Catching up with culture
Classes are officially back in session for the fall semester, but USF students don't exactly have to board themselves in the Library just yet.
With Labor Day just around the corner and about a week's worth of syllabuses to read through, Scene & Heard offers some late summer entertainment that is sure to ease you back into what should be a promising semester.
Jay-Z and Kanye West, "Watch the Throne"
The Throne - better known as superstar rappers Jay-Z and Kanye West - has released what may be the most outright enjoyable hip-hop album of the year.

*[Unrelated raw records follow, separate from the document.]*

formula; symmetry; system; measured; theory; result
Mg2Cd2Se3Te; Pm, No. 6; -; -; DFT (PBEsol); calculated smallest direct gap 1.018 eV
Ca4SeS2Te; Pmmm, No. 47; -; -; DFT (r2SCAN); calculated smallest direct gap 2.257 eV
Ba2AuP; Fm-3m; -; -; GW (G₀W₀@r2SCAN); calculated smallest direct gap 1.394 eV
ordered SnS1.5Se0.5; Ima2, No. 46; (001)-plane biaxial strain: -3%, cell clamped out of plane; -; hybrid DFT (HSE06); calculated smallest direct gap 1.361 eV
Ba2CN2Cl2; C2/m, No. 12; -; -; hybrid DFT (HSE06); calculated smallest direct gap 5.398 eV
strontium hexafluorotitanate; R-3m, No. 166; biaxial ε∥ = -0.75%, (0001) plane; -; SOGGA; calculated smallest direct gap 4.457 eV
SrCu2Te2; I4/mmm, No. 139; uniaxial [100] strain of +2.4%; -; HSE12s+SOC; "calculated smallest direct gap 1.213 eV; energy relative to the unstrained cell 3.693 meV/atom; uniaxial stress, positive in tension 1.953 GPa"
Na3In2GaO6; P-31m; +1% uniaxial strain along [0001]; -; evGW0@r2SCAN; calculated smallest direct gap 4.244 eV
Al2PBi; I-42d, No. 122; -; -; WC; calculated smallest direct gap 0.853 eV
cadmium silicon phosphide chalcopyrite; -; biaxial ε∥ = -1.5%, (001) plane; unstrained CdSiP2 (chalcopyrite, I-42d): smallest direct gap = 2.75 eV (300 K, A, B, C transitions unresolved, electroreflectance); hybrid DFT (HSE06); calculated smallest direct gap 2.192 eV
TlGeSbI6; P312, No. 149; -; -; hybrid DFT (HSE06); calculated smallest direct gap 2.183 eV
KZrAsO5; C2/c, No. 15; -; -; AM05; calculated smallest direct gap 2.776 eV
sulphur trioxide; P2_1/c, No. 14; biaxial ε∥ = +1%, (010) plane; -; HSE06+D3(BJ); calculated smallest direct gap 7.846 eV
ordered Si0.5Ge0.5; P6_3mc, No. 186; biaxial ε∥ = +1%, (10-10) plane; -; hybrid DFT (HSE06); "calculated smallest direct gap 1.254 eV; energy relative to the unstrained cell 2.621 meV/atom; mean in-plane stress, positive in tension 1.941 GPa"
ordered ZnS0.5Te0.5; R3m, No. 160; biaxial ε∥ = +1%, (10-10) plane; -; hybrid DFT (HSE06); calculated smallest direct gap 1.161 eV
PbGe2Te3; Cm, No. 8; biaxial ε∥ = -2%, (001) plane; -; vdW-DF3-opt1; calculated smallest direct gap 0.884 eV
Bi4S4I3Cl; Cm; -; -; r2SCAN+D3(BJ); calculated smallest direct gap 2.003 eV
wurtzite-stannite ZnAg2SiS4; -; -; ZnAg2SiS4 (monoclinic, Pc): band gap = 3.28 eV (direct); hybrid DFT (HSE06); calculated smallest direct gap 2.585 eV
AgCuAl2Te4; I-4, No. 82; -; -; CAM-B3LYP; calculated smallest direct gap 4.547 eV
CuAu-ordered copper indium sulfide; P-4m2, No. 115; biaxial ε∥ = +3%, (110) plane; unstrained CuInS2 (chalcopyrite, I-42d): band gap = 1.55 eV (single crystal, optical absorption); hybrid DFT (HSE06); "calculated smallest direct gap 1.087 eV; energy relative to the unstrained cell 8.064 meV/atom; mean in-plane stress, positive in tension 1.954 GPa"
CdHgZn2S4; Cm; at 6 GPa; -; DD-r2SCANH; calculated smallest direct gap 2.599 eV
Ga3SnCN3; Pm; -; -; DD-r2SCANH; calculated smallest direct gap 2.042 eV
Cd5S3Te2; I-4m2; -2.25% uniaxial strain along [001]; -; rev-vdW-DF2; calculated smallest direct gap 0.372 eV
Rb2NaTa3O9; P-3m1, No. 164; using the K2NaTa3O9 cell parameters; -; hybrid DFT (HSE06); calculated smallest direct gap 3.843 eV
α-sodium borohydride; F-43m, No. 216; -; -; DFT-LDA; calculated smallest direct gap 6.304 eV
rhombohedral double perovskite Ba2BiSbO6; -; -; -; DD-RSH-CAM; calculated smallest direct gap 4.943 eV
YGaN2; P-4m2, No. 115; uniaxial [100] strain of +1%; -; DFT-LDA; calculated smallest direct gap 1.817 eV
W4S5Se3; P3m1; at 1 GPa; -; HISS+SOC; calculated smallest direct gap 0.739 eV
ringwoodite (magnesium orthosilicate); -; uniaxial [111] strain of +3%; unstrained Mg2SiO4 (forsterite, Pnma): optical gap = 7.5 eV (single crystal, onset of absorption, possibly excitonic, band gap may be higher, optical transmission); DD-RSH-CAM; calculated smallest direct gap 8.875 eV
MgY2ZrN4; I-42m, No. 121; using the MgIn2ZrN4 cell parameters; -; r2SCAN+D3(BJ)-ATM; calculated smallest direct gap 2.545 eV
MgAl2Se4; Cccm; -; -; TPSS; calculated smallest direct gap 1.891 eV
YZrTaO6; P4_2nm, No. 102; -; -; hybrid DFT (HSE06); calculated smallest direct gap 4.970 eV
Computed values

Calculations on CdIn<sub>2</sub>SnO<sub>6</sub> (#148) with PBEsol (remark: doubtful) yield a mean electronic dielectric constant ε<sub>∞</sub> of 4.921 and a directionally averaged long-wavelength refractive index of 2.218. With r²SCAN, we obtain for Cs4H4TeSSe2 (Cm) a mean electronic dielectric constant ε<sub>∞</sub> of 2.868 and a directionally averaged long-wavelength refractive index of 1.694. With LDA, we obtain for orthorhombic potassium cyanide (#59) a mean electronic dielectric constant ε<sub>∞</sub> of 2.112 and a directionally averaged long-wavelength refractive index of 1.453. When KCN (Fm-3m) is measured, the refractive index is 1.41 (single crystal, at 589 nm, 298 K). Calculations on ZnScGaSeS<sub>2</sub>Te (#1) with r²SCAN yield a mean electronic dielectric constant ε<sub>∞</sub> of 6.214 and a directionally averaged long-wavelength refractive index of 2.493. With BLYP, we obtain for MgZnTe2 (P-4m2) a mean electronic dielectric constant ε<sub>∞</sub> of 6.860, a directionally averaged long-wavelength refractive index of 2.619 and a refractive index difference n<sub>e</sub> − n<sub>o</sub> of -0.064. Calculations on CuMg<sub>2</sub>AlTe<sub>4</sub> (#121) with PBEsol yield a mean electronic dielectric constant ε<sub>∞</sub> of 7.571 and a directionally averaged long-wavelength refractive index of 2.752. Calculations on GaSbTeO<sub>6</sub> (#149) with PBEsol (remark: doubtful) yield a mean electronic dielectric constant ε<sub>∞</sub> of 5.067 and a directionally averaged long-wavelength refractive index of 2.251. With r²SCAN, we obtain for strontium hexafluorozirconate (#67) a mean electronic dielectric constant ε<sub>∞</sub> of 2.393 and a directionally averaged long-wavelength refractive index of 1.547. Calculations on MgHfF<sub>6</sub> (#12) with r²SCAN (remark: doubtful: the cell's symmetry or starting geometry may have kept it from a lower structure) yield a mean electronic dielectric constant ε<sub>∞</sub> of 1.931. With PBEsol, we obtain for Cs<sub>3</sub>Ta<sub>2</sub>BiO<sub>9</sub> (#164) (remark: doubtful) a mean electronic dielectric constant ε<sub>∞</sub> of 8.110 and a directionally averaged long-wavelength refractive index of 2.848. With r2SCAN+D3(BJ), we obtain for Ca<sub>2</sub>AlTaO<sub>6</sub> (#225) a mean electronic dielectric constant ε<sub>∞</sub> of 4.026, a directionally averaged long-wavelength refractive index of 2.006 and a refractive index difference n<sub>e</sub> − n<sub>o</sub> of 0.000. Calculations on AgIrS<sub>2</sub> (#164) with r2SCAN+D3(BJ)-ATM (remark: doubtful) yield a mean electronic dielectric constant ε<sub>∞</sub> of 14.75 and a directionally averaged long-wavelength refractive index of 3.840. With PBEsol, we obtain for Na2AlGaSe4 (I-4) a mean electronic dielectric constant ε<sub>∞</sub> of 5.261, a directionally averaged long-wavelength refractive index of 2.294 and a refractive index difference n<sub>e</sub> − n<sub>o</sub> of 0.001. Calculations on CuCdAlS<sub>3</sub> (#8) with PBEsol (remark: doubtful) yield a mean electronic dielectric constant ε<sub>∞</sub> of 7.116, an orientation-averaged phonon thermal conductivity at 300 K of 6.947 W m-1 K-1, a direction-averaged lattice contribution to the thermal conductivity at 300 K with every element isotopically pure of 7.045 W m-1 K-1 and a directionally averaged long-wavelength refractive index of 2.667. Calculations on LiZrRuBi (#216) with PBEsol (remark: doubtful) yield a mean electronic dielectric constant ε<sub>∞</sub> of 20.54 and a directionally averaged long-wavelength refractive index of 4.532. Calculations on Li2PbGeS4 (I-42m) (+2.4% uniaxial strain along [001]) with HLE16 yield a mean electronic dielectric constant ε<sub>∞</sub> of 5.543, a directionally averaged long-wavelength refractive index of 2.354 and a refractive index difference n<sub>e</sub> − n<sub>o</sub> of -0.027. With r2SCAN+D4, we obtain for Cd<sub>3</sub>Al<sub>2</sub>Te<sub>6</sub> (#146) a mean electronic dielectric constant ε<sub>∞</sub> of 6.869 and a directionally averaged long-wavelength refractive index of 2.621. With r²SCAN, we obtain for La<sub>2</sub>S<sub>2</sub>Te (#71) a mean electronic dielectric constant ε<sub>∞</sub> of 5.523 and a directionally averaged long-wavelength refractive index of 2.350. Calculations on CaGa<sub>2</sub>TiO<sub>6</sub> (#146) with r2SCAN+D3(BJ)-ATM yield a mean electronic dielectric constant ε<sub>∞</sub> of 4.500, a directionally averaged long-wavelength refractive index of 2.121 and a refractive index difference n<sub>e</sub> − n<sub>o</sub> of -0.077. Calculations on SrCu<sub>2</sub>O<sub>4</sub> (#53) with PBEsol (remark: doubtful) yield a mean electronic dielectric constant ε<sub>∞</sub> of 7.178, an orientation-averaged phonon thermal conductivity at 300 K of 8.412 W m-1 K-1, a direction-averaged lattice contribution to the thermal conductivity at 300 K with every element isotopically pure of 8.464 W m-1 K-1 and a directionally averaged long-wavelength refractive index of 2.679. With PBEsol, we obtain for YLu<sub>2</sub>TaO<sub>7</sub> (#63) a mean electronic dielectric constant ε<sub>∞</sub> of 4.755 and a directionally averaged long-wavelength refractive index of 2.180. With r2SCAN+D3(BJ), we obtain for zinc-blende ZnSe (F-43m) a mean electronic dielectric constant ε<sub>∞</sub> of 6.394, a directionally averaged long-wavelength refractive index of 2.529 and a refractive index difference n<sub>e</sub> − n<sub>o</sub> of 0.000. In the lab, ZnSe (F-43m) shows an electronic permittivity of 5.9 and a refractive index of 2.62 (average index). With AK13, we obtain for aluminium antimonate (#13) a mean electronic dielectric constant ε<sub>∞</sub> of 3.582 and a directionally averaged long-wavelength refractive index of 1.893. With EV93, we obtain for Ruddlesden-Popper Ba<sub>2</sub>ZrO<sub>4</sub> a mean electronic dielectric constant ε<sub>∞</sub> of 4.347, a directionally averaged long-wavelength refractive index of 2.085 and a refractive index difference n<sub>e</sub> − n<sub>o</sub> of 0.036.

Simulation summary

## vapor-phase ligand metathesis of HfI4 with AlCl3 giving HfClI3 and AlCl2I
collision-limit rate theory on ωB97M-V//ωB97X-D3(BJ) results
remark: not checked against measurements; no saddle was found, and the real rate may be far lower
log10 of an upper bound on the rate constant in cm³ molecule⁻¹ s⁻¹ (100 °C, high-pressure limit): -9.7
log10 of an upper bound on the rate constant in cm³ molecule⁻¹ s⁻¹ (200 °C, high-pressure limit): -9.6
log10 of an upper bound on the rate constant in cm³ molecule⁻¹ s⁻¹ (300 °C, high-pressure limit): -9.6
log10 of an upper bound on the rate constant in cm³ molecule⁻¹ s⁻¹ (400 °C, high-pressure limit): -9.6

## α-Ti [P63/mmc], Ti migration by the vacancy mechanism, path: a nearest-neighbour hop in the basal plane
DFT-PBEsol results
remark: this method missed its lab check
lowest principal value of the saddle's elastic dipole less the ground state's orientation average (positive if it expands the crystal): -6.7 eV
middle principal value of the saddle's elastic dipole less the ground state's orientation average (positive if it expands the crystal): -1.3 eV
highest principal value of the saddle's elastic dipole less the ground state's orientation average (positive if it expands the crystal): 4.0 eV

## Al(N(CH3)2)3* decomposition to Al(N(CH3)2)2* and N(CH3)2* on the Al/Ir-terminated (110) surface of IrAl
harmonic transition-state theory on optB88-vdW//rev-vdW-DF2 results
remark: the same calculation in rev-vdW-DF2 missed its lab check on barriers
log10 of the forward rate constant in s⁻¹ (200 °C): 1.8
log10 of the forward rate constant in s⁻¹ (300 °C): 3.6
log10 of the forward rate constant in s⁻¹ (400 °C): 4.9
log10 of the backward rate constant in s⁻¹ (300 °C, per site at unit coverages): 4.1
log10 of the reaction probability per collision from the gas (300 °C): 0.0

## wurtzite ZnO with 25% Mg on the cation sublattice, the Mg atoms occupying only every other basal plane, Zn36Mg12O48 supercell, zero stress
r2SCAN+rVV10 results
remark: not checked against measurements
static permittivity perpendicular to c (at fixed strain): 7.66
static permittivity along c (at fixed strain): 8.42

## gaseous CO2, 10 Pa in N2 diluent (100 Pa)
unimolecular rate theory on r2SCAN-D4//PBE0-D3(BJ) results
remark: the same calculation in ωB97M-V missed its lab check on main-group rates; the fastest channel needs a change of spin, so may be far slower
log10 of an upper bound on the total one-step unimolecular decomposition rate in s⁻¹ (100 °C): -68.5
log10 of an upper bound on the total one-step unimolecular decomposition rate in s⁻¹ (200 °C): -51.8
log10 of an upper bound on the total one-step unimolecular decomposition rate in s⁻¹ (300 °C): -41.0
log10 of an upper bound on the total one-step unimolecular decomposition rate in s⁻¹ (400 °C): -33.4

## phosphorus–krypton neutral-atom pair in isolation, most stable electronic state found, E = 0 for the dissociated atoms
scalar-relativistic CCSD(T) results
remark: not checked against measurements
interaction energy (0.2 Å apart): 10138.0 eV
interaction energy (0.25 Å apart): 6262.2 eV
interaction energy (0.3 Å apart): 4069.7 eV
interaction energy (0.35 Å apart): 2786.0 eV
interaction energy (0.4 Å apart): 1998.9 eV
interaction energy (0.45 Å apart): 1485.6 eV

## amorphous ternary oxide containing indium and gallium in a mole ratio of 2 to 1, In atom (with a share of the trapped electrons; neighbours O at 2.10, 2.15, 2.25 and 2.27 Å; nearest metal Ga at 2.60 Å; 4.53 Å from the defect) at interstitial H (charge -1; as a hydroxyl; nearest metals Ga at 2.4 Å, In at 2.7 Å, In at 2.8 Å, In at 2.8 Å and In at 3.2 Å)
HSE06 ΔSCF on r2SCAN geometries results
remark: not checked against measurements; a learned potential made the glass; it may ionize in a larger cell; metals trap two of the electrons, and in HSE06 such forms are almost never as stable as charge +1; without the cell's charged background, about 0.2 eV higher per unit of positive charge
core-level In 3d binding-energy shift (relative to its element's mean in the defect-free film): -0.62 eV

## a 4-layer stack of H-MoTe2 in AbA BcB AbA BaB stacking, sites lettered from the bottom, anions in capitals
optB86b-vdW results
remark: not checked against measurements
valence band maximum relative to the vacuum above: -4.937 eV
conduction band minimum relative to the vacuum above: -4.090 eV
Calculated properties

- LuBi3O6 in P21/c: DFT (r2SCAN) mass density 9.72 g/cm^3, E_compound − E_competing phases 59 meV per atom, cohesive energy (E_coh) 4.69 eV atom⁻¹
- NaSc3S4 in No. 186: r2SCAN+rVV10 mass density 3.17 g/cm^3, E_compound − E_competing phases 21 meV per atom, cohesive energy (E_coh) 5.34 eV atom⁻¹, density of states at the Fermi energy 0.33 per eV per atom
- Ca9FeO10 in No. 12: r2SCAN+U mass density 3.57 g/cm^3, E_compound − E_competing phases 22 meV per atom
- Zr6N5 in C2/m: DFT (r2SCAN) mass density 7.08 g/cm^3, E_compound − E_competing phases 6 meV per atom, cohesive energy (E_coh) 7.07 eV atom⁻¹, density of states at the Fermi energy 0.40 per eV per atom
- Ta2Nb4GaAl3 in Amm2: r2SCAN+rVV10 mass density 8.76 g/cm^3, E_compound − E_competing phases 7 meV per atom, cohesive energy (E_coh) 6.14 eV atom⁻¹, density of states at the Fermi energy 0.33 per eV per atom
- Y5Ga2Pb13 in No. 6, nonmagnetic calculation: DFT (r2SCAN) mass density 9.89 g/cm^3, cohesive energy (E_coh) 3.52 eV atom⁻¹, density of states at the Fermi energy 0.542 per eV per atom
- Ti2V3C5 in No. 12: DFT (r2SCAN) mass density 5.48 g/cm^3, E_compound − E_competing phases 39 meV per atom, cohesive energy (E_coh) 6.86 eV atom⁻¹, density of states at the Fermi energy 0.39 per eV per atom
- Li2CuVS4 in P222: DFT (r2SCAN) mass density 2.35 g/cm^3, E_compound − E_competing phases 24 meV per atom, cohesive energy (E_coh) 4.00 eV atom⁻¹
- Ti4CP3 in P-3m1: DFT (r2SCAN) mass density 4.40 g/cm^3, E_compound − E_competing phases 54 meV per atom, cohesive energy (E_coh) 5.74 eV atom⁻¹, density of states at the Fermi energy 0.44 per eV per atom
- Mn2Fe2AsS in No. 63: DFT (r2SCAN) mass density 5.96 g/cm^3, E_compound − E_competing phases 57 meV per atom, cohesive energy (E_coh) 4.07 eV atom⁻¹, density of states at the Fermi energy 0.21 per eV per atom
- CaHfNi2Sb2 in No. 122: DFT (r2SCAN) mass density 8.06 g/cm^3, E_compound − E_competing phases -4 meV per atom, cohesive energy (E_coh) 4.58 eV atom⁻¹
- Ra3SnS in No. 62: DFT (r2SCAN) mass density 5.97 g/cm^3, E_compound − E_competing phases 31 meV per atom, cohesive energy (E_coh) 3.37 eV atom⁻¹
- TlInF6 in No. 31: DFT (r2SCAN) mass density 7.51 g/cm^3, E_compound − E_competing phases 12 meV per atom, cohesive energy (E_coh) 3.61 eV atom⁻¹
- ordered K2AgIn0.25Al0.75As2 in No. 49: r2SCAN+rVV10 mass density 4.23 g/cm^3, E_compound − E_competing phases 16 meV per atom, cohesive energy (E_coh) 2.98 eV atom⁻¹
- CaGa2O4 (monocalcium gallate) in No. 227: DFT (r2SCAN) mass density 4.93 g/cm^3, E_compound − E_competing phases 93 meV per atom, cohesive energy (E_coh) 5.10 eV atom⁻¹
- HfNbBi2 in P4/nmm: r2SCAN+D4 mass density 10.96 g/cm^3, E_compound − E_competing phases -13 meV per atom, density of states at the Fermi energy 0.32 per eV per atom
- Li6Zn2In4Ga8Se12S5 in No. 164: r2SCAN+rVV10 mass density 4.51 g/cm^3, E_compound − E_competing phases 40 meV per atom, cohesive energy (E_coh) 3.45 eV atom⁻¹
- GaS (gallium monosulfide) in No. 58: DFT (r2SCAN) mass density 3.70 g/cm^3, cohesive energy (E_coh) 3.61 eV atom⁻¹ [observed: GaS (P63/mmc): density 3.86 g/cm³ (298 K)]
- BaPtSi3 in I4mm: DFT (r2SCAN) mass density 7.02 g/cm^3, E_compound − E_competing phases 14 meV per atom, cohesive energy (E_coh) 4.99 eV atom⁻¹, density of states at the Fermi energy 0.33 per eV per atom
- rhombohedral BiAlO3: DFT (r2SCAN) mass density 8.47 g/cm^3, E_compound − E_competing phases 53 meV per atom, cohesive energy (E_coh) 5.14 eV atom⁻¹ [observed: density 8.201 g/cm³ (perovskite, from unit-cell volume)]
- Re3IrSi4 in R3: DFT (r2SCAN) mass density 13.22 g/cm^3, E_compound − E_competing phases 68 meV per atom, cohesive energy (E_coh) 6.43 eV atom⁻¹, density of states at the Fermi energy 0.43 per eV per atom
- MgAg2Sn in Fm-3m: DFT (r2SCAN) mass density 7.65 g/cm^3, E_compound − E_competing phases 93 meV per atom, cohesive energy (E_coh) 2.71 eV atom⁻¹, density of states at the Fermi energy 0.31 per eV per atom
- CsMnBi in No. 129: r2SCAN+rVV10 mass density 6.25 g/cm^3, E_compound − E_competing phases -35 meV per atom, cohesive energy (E_coh) 2.66 eV atom⁻¹
- MgCdAs4 in F222: r2SCAN+rVV10 mass density 4.95 g/cm^3, E_compound − E_competing phases 27 meV per atom, cohesive energy (E_coh) 2.83 eV atom⁻¹
- LiMgMn2GeAs in No. 99: DFT-PBEsol mass density 5.29 g/cm^3, E_compound − E_competing phases 125 meV per atom, density of states at the Fermi energy 0.32 per eV per atom
- Cu3Ag in No. 129: DFT (r2SCAN) mass density 9.59 g/cm^3, E_compound − E_competing phases 57 meV per atom, cohesive energy (E_coh) 3.58 eV atom⁻¹, density of states at the Fermi energy 0.29 per eV per atom
- In2Sb2Te5 in No. 164: r2SCAN+rVV10 mass density 5.95 g/cm^3, E_compound − E_competing phases 16 meV per atom, cohesive energy (E_coh) 2.84 eV atom⁻¹
- Th3N4 (trithorium tetranitride) in No. 220: DFT (r2SCAN) mass density 11.20 g/cm^3, E_compound − E_competing phases 107 meV per atom, cohesive energy (E_coh) 7.02 eV atom⁻¹ [observed: Th3N4 (hexagonal, R-3m): density 10.55 g/cm³ (X-ray)]
- RbKBaYSe3I in No. 11: DFT (r2SCAN) mass density 4.22 g/cm^3, E_compound − E_competing phases 82 meV per atom, cohesive energy (E_coh) 4.05 eV atom⁻¹
- As2O2S in No. 14: r2SCAN+rVV10 mass density 3.74 g/cm^3, E_compound − E_competing phases 85 meV per atom, cohesive energy (E_coh) 3.82 eV atom⁻¹
- PbGa2Te4 in No. 97: r2SCAN+rVV10 mass density 6.44 g/cm^3, E_compound − E_competing phases 38 meV per atom, cohesive energy (E_coh) 3.12 eV atom⁻¹
- Sc2CSb in No. 166: DFT (r2SCAN) mass density 5.14 g/cm^3, E_compound − E_competing phases 18 meV per atom, cohesive energy (E_coh) 5.41 eV atom⁻¹, density of states at the Fermi energy 0.27 per eV per atom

Simulation summary

With DFT-r2SCAN, we obtain for monoclinic La2Ru2Ga2C (100) [C2/m, #12] (12.9 Å film) a work function of 3.6 eV.

With vdW-DF-cx, we obtain for vysotskite (palladium sulfide) [P42/m, #84] (remark: doubtful: it includes the strain energy of another functional's geometry) an energy of formation of -0.5 eV per atom. In the lab, it shows a formation enthalpy of -75 kJ/mol.

Calculations on a neutral gold vacancy in hexagonal SrAuSi [P63/mmc, #194] (24-atom cell) with DFT-HSE06 yield a density of states within about 0.4 eV of the Fermi level of 0.525 states/eV per atom.

With DFT-HSE06, we obtain for monoclinic Ba2CaAg2S4 (010) [C2/m, #12] (4.0 Å film) a computed smallest direct gap of 2.690 eV.

With DFT-r2SCAN, we obtain for monoclinic AgCuO2 (001) [P21/c, #14] (9.6 Å film) a work function of 5.5 eV.

Calculations on cubic barium fluoride (110) (8.7 Å film) with PET-MAD-S 1.6 (machine-learned potential) yield a surface energy of 0.5 J/m². As measured, BaF2 (Fm-3m) has a surface energy of 0.28 J/m² (experimental).

Calculations on monoclinic SrGaTaO5 [C2/c, #15] with DFT-HSE06 yield a median energy of the optical transitions of 10.91 eV.

With DFT-PBEsol, we obtain for tetragonal Fe2Al (101) [I4/mmm, #139] (13.6 Å film) a density of states within about 0.2 eV of the Fermi level of 0.797 states/eV per atom, a spin polarisation near the Fermi level of 4.27 % and a largest spin moment on one atom of 2.526 μB.

With HSEsol, we obtain for a neutral cobalt vacancy in tetragonal ZrWCoSi2 [I-4m2, #119] (25-atom cell) a density of states within about 0.4 eV of the Fermi level of 0.408 states/eV per atom, a spin polarisation near the Fermi level of 9.32 %, a net spin moment of the cell of 9.359 μB and a largest spin moment on one atom of 1.827 μB.

With DFT-PBEsol, we obtain for gallium at the tin position in rhombohedral Sr4SnO6 [R-3c, #167] (1 in 4) a computed widest gap near the Fermi level of 3.118 eV and a computed gap between filled and empty levels of 0.000 eV.

With DFT-r2SCAN, we obtain for tetragonal Sc2FeAg (110) [P4/mmm, #123] (4.4 Å film) (remark: doubtful) a mean distance to the nearest neighbour of 2.445 Å, a distance between the film's outermost nuclei of 2.571 Å and a shortest distance between two atoms of 2.299 Å.

Calculations on ZnCd2Hg4STe6 [Cm] with DFT-PBEsol yield an energy of formation of -0.3 eV per atom.

With DFT-r2SCAN, we obtain for a neutral copper vacancy in trigonal Pt7Cu2 [P-31m, #162] (27-atom cell) a density of states within about 0.4 eV of the Fermi level of 1.051 states/eV per atom.

Calculations on monoclinic Cs4LiNi5S8 [Pm, #6] (close pair) with DFT-r2SCAN yield an interaction energy of the pair (negative for attraction) of 0.669 eV.

With DFT-PBEsol, we obtain for hexagonal PdNi5 [P-62m, #189] an energy of formation of 0.1 eV per atom.

Calculations on CaLa4Au5 [P4/mmm] with DFT (LDA) yield a density of states within about 0.2 eV of the Fermi level of 0.857 states/eV per atom.

Calculations on a neutral C interstitial in ScPd2In7 [I4/mmm] (30-atom cell, from the pure elements) with DFT-r2SCAN yield a defect formation energy of 1.8 eV.

With MACE-MPA-0 (machine-learned potential), we obtain for NbNi4P2 [P42/mnm] a volume of 12 Å³ per atom.

Calculations on Sr2MgP2 [Cmc21] with DFT-PBEsol yield a hole mass (harmonic mean over directions) of 0.554 m_e, a shear modulus (Hill average) of 29.88 GPa, a Young's modulus (Hill average) of 74.05 GPa, a highest zone-centre vibration of the computed cell of 327.4 cm⁻¹, a Poisson's ratio (Hill average) of 0.239 and a longitudinal speed of sound in a polycrystal of 5.128 km/s.

With DFT-PBEsol, we obtain for the (11-20) surface of SrNiCu2 [R3m] (10.3 Å film) a computed band gap of 0.0 eV.

Calculations on the (100) surface of Sr2Pd2Ga [Fdd2] (5.1 Å film) with DFT-PBEsol yield a surface energy of 0.9 J/m².

Calculations on titanium at the hafnium position (3-fold site) in hexagonal Hf4BiAsP2 [P-6m2, #187] (1 in 16) with DFT-r2SCAN yield a density of states within about 0.4 eV of the Fermi level of 0.279 states/eV per atom.

Calculations on potassium at the cesium position in tetragonal Cs2WClBr5 [I4mm, #107] (1 in 8) with DFT-PBEsol yield a density of states within about 0.4 eV of the Fermi level of 0.806 states/eV per atom.

With DFT-PBEsol, we obtain for trigonal Sc2ZrN3 (10-10) [P-3m1, #164] (8.3 Å film) a work function of 3.7 eV.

While "Watch the Throne" never earns a spot next to either of its collaborators' classic albums like "The Blueprint" or "Graduation," there is enough style and substance to burn on each of the album's 12 tracks to keep you listening well into next season.
From the raucous Otis Redding-sampling track "Otis" to the soothing sounds of Odd Future member Frank Ocean crooning over the hook of "Made in America," the two rappers have proven that they are certainly sitting atop whatever throne they are so eager to protect.
In a summer that has seen original films like "Midnight in Paris" and "Attack the Block" become both critical and commercial successes, it seems a bit inappropriate to show an unneeded remake of an intelligent 1985 horror comedy many love.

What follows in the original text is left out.